Sorry to get into this Abbot&Costello routine so late, and I wish I could keep it going,...but I'm no entertainer.
Your manifold nuts would have been cadmium from the Factory.
Modern reproductions have had a funny green tinge lately, and one set that arrived unpackaged I swore was zinc. Then an identical set from Colony arrived, still labelled as cad.
So if you want an authentic finish and want it to age appropriately, you must go the extra mile and have your own finishers plate your hardware.
(If anyone knows a plentiful source of top quality cad manifold nuts for H-Ds, let us know!)
As far as the body finish of H-D Linkerts, enamelled black is dictated. Drippy black is what I have found on unrestored units, but they weren't H-Ds.
Your manifold matched the nuts with the same plating.
If I am to recondition the manifold, please do not have it plated beforehand!
Beware! The spigots of WR/K are comparatively thin and and most prone to distortion form overtorquing, or just falling down upon them. I routinely must attempt to swage each spigot back to a reasonable outside diameter before I then lathe-cut it back to true-and-round.

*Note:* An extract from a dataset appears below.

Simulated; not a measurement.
{"material": "amorphous Sb₅₇S₄₃", "family": "selector and phase-change alloys", "design": {"base": "Sb", "second": "S", "second_percent": 43, "third": null, "third_percent": 0, "fourth": null, "fourth_percent": 0}, "nominal_atomic_percent": {"S": 43.0, "Sb": 57.0}, "method": "One cell of this glass, which learned potentials quenched from the melt and DFT then relaxed. One cell's values scatter about the glass's. The melts were cooled under a load, which was chosen to bring six trial glasses near their measured densities. So fast a quench leaves more disorder than a real glass has, and the composition may really crystallise or unmix. VASP then calculated the cells in r²SCAN+rVV10 at one k-point, without spin. A cell counts as relaxed if no force is over 0.15 eV/Å. A learned potential proposes how the ions follow a strain or a field, and directions in which it slides are pinned. That can leave one cell's modulus a fifth too high. The moduli are Voigt's averages, an upper bound. Neighbours are counted within 0.4 Å of the sum of their covalent radii but not across four-membered rings, and their means are over the atoms. The mean bond length averages each kind of bond's median. The formation energy is from the elements' crystals and molecules, whose runs had their own cutoff and k-meshes, with no correction. The electrons' responses are plain r²SCAN's. The spectrum is of independent electrons on a finer mesh, with the empty bands raised by HSE06's shift. Tauc's line is fitted where α is 100,000 to 400,000 per cm. The index is at 1550 nm, from that spectrum alone. The index leaves out the defects' absorption, below the Tauc gap or under 0.25 eV in r²SCAN. A nearly gapless cell's index can be a fifth from the others'.", "check_against_measurements": {"summary": "Against measurements on chalcogenide films and glasses, this method's mean error, and its root-mean-square error in a change, were: density 3% low and 4% (32 cases, and 1 with no value); Young's modulus 14% low and 20% (32 cases); index 7% high and 11% (18 cases); dielectric constant κ 4% high and 24% (8 cases, and 2 with no value); Tauc gap 22% low and 29% (27 cases). Over amorphous materials of all sorts, they were 1% high and 2% for 50 bond lengths, and 1% high and 13% for 53 coordination numbers. Between like materials the Tauc gap did no better than predicting no change. There were too few cases to judge dielectric constant κ. No formation energy or thermal conductivity was compared.", "properties": {"density": {"bar": "met", "least_change_taken_as_resolved": "10%"}, "Young's modulus": {"bar": "missed, with an error in a change of 20%, against a bar of 13% and 44% for predicting no change", "least_change_taken_as_resolved": "22%"}, "refractive index": {"bar": "missed, with an error in a change of 11%, against a bar of 3.5% and 22% for predicting no change", "least_change_taken_as_resolved": "13%"}, "mean bond length": {"bar": "missed, with an error in a change of 2.7% among films, against a bar of 2% and 22% for predicting no change", "least_change_taken_as_resolved": "4%"}, "mean coordination number": {"bar": "missed, with an error in a change of 13% (15% among films), against a bar of 10% and 69% for predicting no change", "least_change_taken_as_resolved": "17%"}}, "failed": {"Tauc gap, between like materials": "an error in a change of 29%, against a bar of 9% and 24% for predicting no change"}}, "atoms_in_the_cell": {"S": 44, "Sb": 58}, "density_g_per_cm3": 4.747, "youngs_modulus_gpa": 25.754, "mean_coordination": 2.686, "mean_bond_length_angstrom": 2.635, "formation_energy_ev_per_atom": -0.093, "static_dielectric_constant": 24.342, "refractive_index": 4.051, "tauc_gap_ev": 0.725, "bulk_modulus_gpa": 19.323, "shear_modulus_gpa": 10.077, "electronic_dielectric_constant": 13.433, "hse06_gap_between_levels_at_gamma_ev": 0.892, "failures": [], "structure_from_the_learned_potential": {"cubic_cell_side_angstrom": 14.332, "positions_angstrom": {"S": [[3.112, 7.626, 8.705], [3.03, 13.983, 6.932], [10.944, 5.97, 0.455], [11.523, 3.612, 2.931], [7.145, 8.131, 2.453], [1.661, 11.45, 12.908], [4.251, 1.947, 12.791], [5.31, 14.154, 9.963], [1.246, 9.511, 5.603], [3.76, 7.277, 1.045], [6.944, 13.916, 5.988], [12.145, 5.25, 5.754], [12.664, 4.1, 12.538], [12.037, 10.172, 4.515], [5.076, 3.476, 7.049], [1.895, 14.291, 10.561], [11.943, 1.943, 6.686], [12.629, 0.444, 3.523], [13.167, 13.621, 14.224], [2.005, 11.045, 8.844], [11.343, 7.68, 9.046], [9.73, 12.825, 0.985], [9.298, 1.408, 4.505], [6.777, 0.745, 1.037], [14.059, 9.078, 10.939], [6.843, 7.637, 10.947], [8.123, 10.64, 5.723], [0.942, 2.393, 8.259], [1.246, 5.911, 6.144], [0.223, 6.573, 13.665], [1.937, 2.181, 4.586], [3.606, 4.3, 10.308], [8.092, 3.903, 2.181], [3.638, 13.411, 3.505], [9.443, 7.572, 5.872], [8.871, 10.217, 9.137], [4.431, 3.212, 1.984], [13.096, 11.16, 7.902], [10.625, 12.949, 6.499], [4.912, 12.946, 13.409], [6.318, 11.748, 2.193], [6.713, 5.894, 13.981], [1.026, 2.28, 0.477], [0.518, 11.43, 2.625]], "Sb": [[4.239, 11.316, 0.891], [10.69, 1.348, 2.381], [8.203, 0.267, 12.113], [1.245, 14.135, 0.283], [7.054, 2.318, 3.734], [2.952, 8.582, 3.087], [13.769, 6.978, 2.815], [9.301, 4.44, 11.411], [9.989, 12.477, 12.873], [0.379, 8.768, 0.718], [7.091, 2.925, 10.392], [4.37, 0.851, 0.692], [5.688, 9.091, 4.202], [10.998, 3.47, 9.244], [13.095, 4.781, 0.603], [7.033, 12.272, 9.648], [14.164, 5.567, 9.473], [13.616, 0.562, 7.872], [5.622, 4.934, 8.992], [5.053, 8.935, 13.807], [5.914, 6.021, 1.867], [1.15, 13.852, 3.206], [12.212, 9.86, 14.087], [7.756, 10.549, 13.007], [0.177, 3.037, 10.823], [7.294, 8.335, 8.638], [10.088, 5.614, 4.429], [8.663, 2.106, 8.151], [8.878, 12.979, 4.75], [3.881, 9.762, 9.804], [9.8, 2.358, 13.314], [9.418, 6.435, 8.05], [2.344, 6.399, 10.65], [13.108, 2.987, 4.773], [2.212, 3.792, 2.752], [2.398, 3.479, 13.057], [5.439, 6.79, 5.967], [6.199, 11.73, 6.86], [3.083, 6.058, 4.53], [13.64, 11.334, 12.022], [12.781, 6.585, 11.772], [8.839, 7.901, 12.45], [11.0, 7.541, 2.376], [4.057, 0.909, 5.089], [13.804, 7.574, 5.63], [7.136, 4.386, 5.92], [2.536, 9.102, 12.344], [3.21, 1.235, 8.856], [7.166, 3.11, 14.313], [3.677, 12.692, 11.159], [10.775, 10.466, 6.734], [8.386, 10.597, 1.502], [12.368, 12.066, 1.7], [12.26, 1.119, 10.404], [0.32, 9.293, 8.428], [9.427, 14.012, 9.57], [10.594, 9.386, 10.685], [14.05, 11.415, 5.222]]}}, "structure_relaxed_by_dft": {"cubic_cell_side_angstrom": 14.364, "positions_angstrom": {"S": [[3.245, 7.85, 8.913], [2.664, 14.269, 6.6], [11.006, 5.986, 0.548], [11.971, 3.624, 3.143], [7.356, 8.197, 2.543], [1.689, 11.513, 12.901], [4.032, 1.758, 13.036], [5.173, 0.19, 9.386], [1.532, 9.633, 5.664], [3.581, 6.581, 1.132], [7.001, 14.01, 5.796], [12.129, 5.48, 6.015], [12.465, 4.267, 12.487], [12.22, 10.08, 4.755], [5.009, 3.521, 6.963], [1.599, 0.177, 10.064], [11.846, 1.929, 6.402], [12.722, 0.062, 3.457], [13.123, 13.496, 14.22], [3.074, 11.486, 9.196], [11.303, 7.757, 8.941], [9.87, 12.99, 0.97], [9.422, 1.252, 4.23], [6.876, 0.654, 1.188], [14.358, 8.972, 10.955], [6.877, 7.476, 10.888], [7.96, 10.658, 5.956], [0.577, 2.638, 7.896], [1.474, 6.004, 6.491], [0.225, 6.663, 13.636], [1.76, 2.047, 3.633], [3.547, 4.367, 10.336], [8.123, 3.856, 2.085], [3.659, 13.396, 3.481], [9.448, 7.591, 5.803], [8.87, 10.355, 9.593], [4.758, 3.401, 2.123], [13.209, 11.307, 8.085], [10.69, 13.024, 6.529], [4.668, 12.839, 14.034], [6.661, 11.779, 2.521], [6.628, 5.633, 13.929], [0.358, 2.127, 14.339], [0.476, 11.186, 2.528]], "Sb": [[4.474, 11.215, 1.471], [11.09, 1.43, 2.322], [7.915, 0.173, 12.082], [1.108, 14.168, 0.177], [7.153, 2.138, 3.596], [3.014, 8.054, 3.11], [13.88, 6.989, 2.958], [9.29, 4.308, 11.337], [9.753, 12.497, 12.941], [0.329, 8.915, 0.978], [6.895, 2.988, 10.432], [4.396, 0.618, 0.924], [5.684, 8.998, 4.163], [10.825, 3.464, 9.001], [13.267, 4.986, 0.697], [6.632, 12.52, 9.437], [14.19, 5.63, 9.458], [13.483, 0.629, 7.741], [5.482, 5.007, 8.947], [5.291, 9.102, 14.081], [6.006, 5.683, 1.873], [1.056, 14.024, 3.129], [12.214, 9.757, 14.121], [7.916, 10.191, 13.358], [14.216, 3.18, 11.028], [7.322, 8.652, 8.716], [10.156, 5.561, 4.511], [8.407, 2.056, 8.176], [8.927, 12.809, 4.796], [4.344, 9.666, 10.244], [9.773, 2.149, 13.147], [9.291, 6.613, 8.031], [2.293, 6.466, 10.736], [13.371, 3.467, 5.239], [2.491, 4.316, 1.917], [2.301, 3.435, 13.432], [5.685, 6.83, 6.035], [5.964, 11.924, 6.638], [3.289, 5.752, 4.855], [13.714, 11.156, 12.047], [12.88, 6.724, 11.767], [8.829, 7.457, 12.429], [11.068, 7.485, 2.512], [3.786, 1.113, 4.791], [14.161, 7.801, 6.021], [7.156, 4.287, 5.914], [2.759, 9.262, 12.709], [2.799, 1.586, 8.42], [7.171, 2.942, 14.25], [3.577, 13.296, 10.859], [11.094, 10.6, 6.965], [8.533, 10.374, 1.849], [12.206, 12.012, 1.665], [12.154, 1.278, 10.272], [0.55, 9.507, 8.457], [9.135, 13.945, 9.522], [10.627, 9.147, 10.85], [14.284, 11.42, 4.975]]}}, "run_times": ["melt and quench on a learned NEP in LAMMPS, and an anneal on PET-MAD-S 1.6, 6 runs (98 to 102 atoms): 1,175 to 1,272 s each on 4 vCPUs (AMD EPYC).", "r²SCAN+rVV10 relaxation in VASP, 6 runs (98 to 102 atoms): 535 to 1,653 s each on 16 vCPUs (AMD EPYC, Intel Xeon).", "r²SCAN response to a field in VASP, with no result, 2 runs: 93 to 10,488 s each on 16 vCPUs (AMD EPYC).", "r²SCAN+rVV10 elastic constants in VASP, 6 runs (98 to 102 atoms): 758 to 1,712 s each on 16 vCPUs (AMD EPYC, Intel Xeon).", "HSE06 levels in VASP, 4 runs (98 to 102 atoms): 199 to 247 s each on 16 vCPUs (AMD EPYC, Intel Xeon).", "r²SCAN optical spectrum in VASP, 4 runs (98 to 102 atoms): 400 to 826 s each on 16 vCPUs (Intel Xeon).", "r²SCAN response to a field in VASP, 2 runs (102 atoms): 2,632 to 3,773 s each on 16 vCPUs (AMD EPYC).", "r²SCAN+rVV10 force constants in VASP, 2 runs (102 atoms): 522 to 708 s each on 16 vCPUs (AMD EPYC)."]}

This takes and extra ten minutes ($10).
Lathe-cutting the spigots true is twenty minutes, same as a T unit. Grinding the flange to flat is five. Any blast prep is another five. As a courtesy I prep the manifold with a gas-proof isocyanate urethane that closely mimics cad (or add bronze powder to simulate nickle as needed.) It will inhibit rust but not plating.
Then, after all that, I can custom-fit a pair of PEEK seals for $60.
Return shipping in the USA averages $8.50; I cut on Sundays and ship on Mondays.
I thank our host for allowing this shameless self-promotion.
OH yeah PS:
Chromed units are scrap. Don't send them unless you can endure a stiff penalty.